Outlaw country and success (1972–1989)
Nelson moved to Austin, Texas, where the burgeoning hippie music scene (see Armadillo World Headquarters) rejuvenated the singer. His popularity in Austin soared as he played his own brand of country music marked by country, folk and jazz influences. In March, he performed on the final day of the Dripping Springs Reunion, a three-day country music festival aimed by its producers to be an annual event. Despite the failure to reach the expected attendance, the concept of the festival inspired Nelson to create the Fourth of July Picnic, his own annual event, starting the following year.
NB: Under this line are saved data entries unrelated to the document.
DFT results

With HSE06, we obtain for Pb₃HgSSe₃ in Cm, monoclinic a mean distance from the Hg site to its 6 nearest neighbours of 3.201 Å. With PBEsol, we obtain for PbHgSn₂SeS₃ in Cm, monoclinic a mean distance from the Hg site to its 6 nearest neighbours of 2.891 Å.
According to SevenNet-0 (machine-learned potential), Ge2Mg2STe3 [P4/mmm] has a Hill shear modulus of 29.58 GPa, a Young's modulus (Voigt–Reuss–Hill average) of 74.32 GPa, a C11 of 87.59 GPa, a C12 of 43.63 GPa, a C13 of 18.37 GPa and a C33 of 121.5 GPa.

First-principles data

[hybrid DFT (HSE06)] Sn2HgPtSc2 [R3m]: calculated band gap = 0.53 eV
[r2SCAN+rVV10] Bi5Y3Se12 [Cm]: heat of formation = -1.07 eV per atom
[DFT-PBEsol] CrH2 (chromium dihydride) [Pnma]: calculated density = 5.66 g/cm3, electronic density of states at the Fermi level N(EF) = 0.25 per eV per atom
[DFT (r2SCAN)] NaFe2As2 [I4/mmm]: volume per atom = 19.4 Å³/atom
[rev-vdW-DF2] Ta3I4Cl3 [Pa-3]: volume per atom = 28.9 Å³/atom
[r2SCAN+rVV10] ReCl4 (rhenium tetrachloride) [P2_12_12]: maximum atomic magnetic moment μ_max = 1.59 μ_B, μ_0M_s = 0.00 T, ferromagnetic stabilization energy relative to the lowest competing magnetic order = -50 meV per magnetic atom
[DFT (r2SCAN)] Ni3Fe2Sr [P6/mmm]: heat of formation = 0.01 eV per atom
[DFT (r2SCAN)] CoPd [P-6m2]: volume per atom = 13.1 Å³/atom
[PET-OMat] Sr2Mn3O8 [C2/m]: (∂P/∂T)_V at 300 K (MLIP) = 2.68 MPa/K
[r2SCANh] LiAlP2 [P-421m]: volume per atom = 18.5 Å³/atom
[DFT (r2SCAN)] Hg3Te2F2 [I213]: calculated density = 8.23 g/cm3, cohesion energy = 1.91 eV per atom
[r2SCAN+U with independent particles and HSE06's gap, at long wavelengths] MnLiF4 [P1], gap: HSE06, wavelength: 589, thickness: 500: long-wavelength refractive index (IPA) = 1.34, long-wavelength birefringence in the independent-particle approximation = 0.021
[DFT (r2SCAN)] Na2MnH2O [P21/c]: degree of spin polarisation of a current flowing in the best direction = 0.0 %, maximal altermagnetic spin-splitting energy = 0.00 eV, average altermagnetic spin splitting = 0.000 eV, energy of the lowest non-altermagnetic order relative to the lowest altermagnetic order = -133.9 meV per magnetic atom
[DFT (r2SCAN)] GaIr4NiW2 [P4/mmm]: maximum atomic magnetic moment μ_max = 0.57 μ_B, μ_0M_s = 0.00 T, absolute DOS spin polarization at EF = 0.0 %, ferromagnetic stabilization energy relative to the lowest competing magnetic order = -12 meV per magnetic atom
[r2SCAN+rVV10] Mn2O3 [C2/c]: calculated density = 5.19 g/cm3, signed distance to the hull of all other phases (positive above) = 29 meV atom⁻¹, cohesion energy = 5.19 eV per atom [lab value: Mn2O3 (Ia-3): cohesive energy = 2267.9 kJ/mol, or 4.701 eV per atom (enthalpy of atomisation at 298 K); Mn2O3 (bixbyite, Tl2O3 type, Ia-3): density = 5.032 g/cm³ (298 K, X-ray density)]
[DFT (r2SCAN)] AuGd2O3F [P3m1]: magnetization M = 0.00 μB/atom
Calculated properties

the reaction CH2C* → CHC* + H* on Mo/N-terminated β-Mo2N(001)
functional: r²SCAN+rVV10//rev-vdW-DF2
remark: the same calculation in rev-vdW-DF2 missed its lab check; the program warned about an electronic state
Ea from the adsorbed reactant: 0.79 eV

CH2OH_ads → HCHO_ads + H_ads on silicon-terminated NbSi2(10-12)
functional: optB88-vdW//rev-vdW-DF2
remark: the same calculation in rev-vdW-DF2 missed its lab check
Ea from the adsorbed reactant: 0.79 eV

Si–N bond scission in SiN* to give Si* and N* on Ni/Si-terminated NiSi(111)
functional: optB88-vdW//rev-vdW-DF2
remark: the same calculation in rev-vdW-DF2 missed its lab check
Ea from the adsorbed reactant: 0.84 eV

the reaction CNH2* → NH2* + C* on Si-terminated HfSi(210) (axes b < c < a)
functional: r²SCAN+rVV10//rev-vdW-DF2
remark: the same calculation in rev-vdW-DF2 missed its lab check
Ea from the adsorbed reactant: 1.61 eV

Calculations on BaPtAs (I41md) with r2SCAN+rVV10 yield a colour CIELAB (L*) of 71, a colour CIELAB (a*) of -2, a colour CIELAB (b*) of 12 and a colour CIELAB (C*) of 12.

With r2SCAN, we obtain for CuZn2Al (Pmmn) a colour CIELAB (L*) of 88, a colour CIELAB (a*) of 0.00, a colour CIELAB (b*) of -4 and a colour CIELAB (C*) of 4.

With r2SCAN, we obtain for LaNi2GaSb (P4/nmm) a colour CIELAB (L*) of 71, a colour CIELAB (a*) of 3, a colour CIELAB (b*) of 1 and a colour CIELAB (C*) of 4.

Calculations on magnesium hafnium zirconium nitride (MgHf2Zr3N6) (No. 12) with r2SCAN yield a colour CIELAB (L*) of 87, a colour CIELAB (a*) of -8, a colour CIELAB (b*) of 43 and a colour CIELAB (C*) of 44.

Calculations on V2Ru5Rh intermetallic (No. 139) with r2SCAN yield a colour CIELAB (L*) of 87, a colour CIELAB (a*) of -1, a colour CIELAB (b*) of -2 and a colour CIELAB (C*) of 2.

Calculations on actinium ruthenium boride (AcRu2B2) (No. 70) with r2SCAN yield a colour CIELAB (L*) of 76, a colour CIELAB (a*) of -2, a colour CIELAB (b*) of 1 and a colour CIELAB (C*) of 2.

Calculations on CuAgZn4 intermetallic (No. 123) with r2SCAN yield a colour CIELAB (L*) of 84, a colour CIELAB (a*) of -1, a colour CIELAB (b*) of -1 and a colour CIELAB (C*) of 2.

With r2SCAN, we obtain for Ru2NbSn intermetallic (No. 139) a colour CIELAB (L*) of 80, a colour CIELAB (a*) of -1, a colour CIELAB (b*) of -4 and a colour CIELAB (C*) of 4.

Calculations on Sb8Te9 (No. 166) with r2SCAN+rVV10 yield a colour CIELAB (L*) of 88, a colour CIELAB (a*) of 1, a colour CIELAB (b*) of -3 and a colour CIELAB (C*) of 3.

With r2SCAN, we obtain for LaSc2S4 (Cmcm) a colour CIELAB (L*) of 48, a colour CIELAB (a*) of -3, a colour CIELAB (b*) of -11 and a colour CIELAB (C*) of 11.

Calculations on strontium gallium silicide (Sr2Ga3Si2) (No. 12) with r2SCAN yield a colour CIELAB (L*) of 76, a colour CIELAB (a*) of 0.00, a colour CIELAB (b*) of -4 and a colour CIELAB (C*) of 4.

Calculations on YRuIrGa2 intermetallic (No. 119) with r2SCAN yield a colour CIELAB (L*) of 76, a colour CIELAB (a*) of 0.00, a colour CIELAB (b*) of 6 and a colour CIELAB (C*) of 6.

Simulation summary

[r2SCAN meta-GGA] Lu3Fe6Ge2SiC3 in Cmcm: formation energy from the elements = -0.39 eV atom⁻¹
[r2SCAN meta-GGA] Ga1 O4 Y1 Zn1 in P21/c: atomic volume = 12.2 Å^3/atom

Formula & Symmetry & Method & Remark & Net magnetic moment [μB per atom] \\
\hline
AgTaO3 & C2/m & r2SCAN+rVV10 & - & 0.00 \\
triclinic C4P2F12 & P-1 & r2SCAN+rVV10 & - & 0.00 \\
monoclinic Mo4O4(PO4)5 & Cc & r2SCAN+U & the magnetic order is undecided & 0.03 \\
trigonal FeGa2F9 & P-3c1 & r2SCAN+rVV10 & - & 0.00 \\
rhombohedral V15SbSi8O56 & R3 & r²SCAN & - & 0.00 \\
cubic ordered Ga0.75Al0.25Sb & P-43m & r2SCAN+rVV10 & - & 0.00 \\
hexagonal Zr4SiC3 & P63/mmc & LDA & - & 0.00 \\
Ag8Hg3Ge4WO16 & P1 & r²SCAN & - & 0.00 \\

{"compound": "nickel germanide", "system": "(10-10) film, about 10 Å thick, with Ru for the outermost Ni", "method": "LDA", "WF [eV]": 4.51}
{"compound": "AuGe2LaPd", "space_group": "P4/nmm", "system": "(100) facet, 6.6 Å film", "method": "GGA-PBEsol", "WF [eV]": 4.14}
{"compound": "ordered In0.5Ga0.5O", "space_group": "R-3m", "system": "(10-10) facet, 5.2 Å film", "method": "LDA", "WF [eV]": 5.85}
{"compound": "AuInZr", "space_group": "P63mc", "system": "(11-20) facet, 4.6 Å film", "method": "TM", "WF [eV]": 4.35}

DFT results

r2SCAN+SOC predicts that orthorhombic Ti4Si3Pt in Cmmm has a DOS near EF (about ±0.2 eV) of 0.570 states/eV per atom. HSEsol gives orthorhombic Cu3Zn in Pmm2 a DOS near EF (about ±0.2 eV) of 0.230 states/eV per atom and a mean magnitude of the group velocity on the Fermi surface of 10.90 10⁵ m/s. WC predicts that Ni3B in R-3c (on the lattice of Ni3C) has a DOS near EF (about ±0.2 eV) of 0.456 states/eV per atom. HSEsol gives Al2BiSbTe4 in P2/m a DOS near EF (about ±0.2 eV) of 0.350 states/eV per atom. DFT-PBEsol predicts that LaY2In3 in P4/mmm has a DOS near EF (about ±0.2 eV) of 0.543 states/eV per atom, a G_VRH of 25.65 GPa, a Young's modulus E in the Hill approximation of 67.43 GPa, an elastic constant C11 of 71.61 GPa, an elastic constant C12 of 54.70 GPa and an elastic constant C13 of 53.78 GPa. DFT-PBEsol predicts that tetragonal CaCd4Zn2 in I4/mmm has a DOS near EF (about ±0.2 eV) of 0.291 states/eV per atom. DFT-PBEsol gives tetragonal Hf4PtCo in P4/mmm a DOS near EF (about ±0.2 eV) of 0.750 states/eV per atom, a spin polarisation near the Fermi level of -12.93 %, a G_VRH of 58.89 GPa, a Young's modulus E in the Hill approximation of 156.6 GPa, an elastic constant C11 of 243.1 GPa and an elastic constant C12 of 105.9 GPa. DFT (LDA) gives hexagonal Ca3Al4Sn2 in P-62m (remark: doubtful) a DOS near EF (about ±0.2 eV) of 0.330 states/eV per atom. HSE12s gives orthorhombic Zr2Zn3Si in Pmm2 (cell parameters taken from Zr2Zn3Ga) a DOS near EF (about ±0.2 eV) of 0.412 states/eV per atom. DFT-HSE06 gives tetragonal Ca4CoCuAg2N2 in I4/mmm (cell parameters taken from Sr4CoCuAg2N2) a DOS near EF (about ±0.2 eV) of 0.387 states/eV per atom, a spin polarisation near the Fermi level of -22.03 % and a highest spin moment of any atom of 1.873 μB. N12 predicts that PtAu3 in C2/m has a DOS near EF (about ±0.2 eV) of 0.386 states/eV per atom and a mean magnitude of the group velocity on the Fermi surface of 7.922 10⁵ m/s. r2SCAN+SOC gives orthorhombic VW3CN3 in Pmm2 a DOS near EF (about ±0.2 eV) of 0.401 states/eV per atom.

Nelson decided to return to the recording business, he signed Neil Reshen as his manager to negotiate with RCA, who got the label to agree to end his contract upon repayment of $14,000. Reshen eventually signed Nelson to Atlantic Records for $25,000 per year, where he became the label’s first country artist. He formed his backing band, The Family, and by February 1973, he was recording his acclaimed Shotgun Willie at Atlantic Studios in New York City.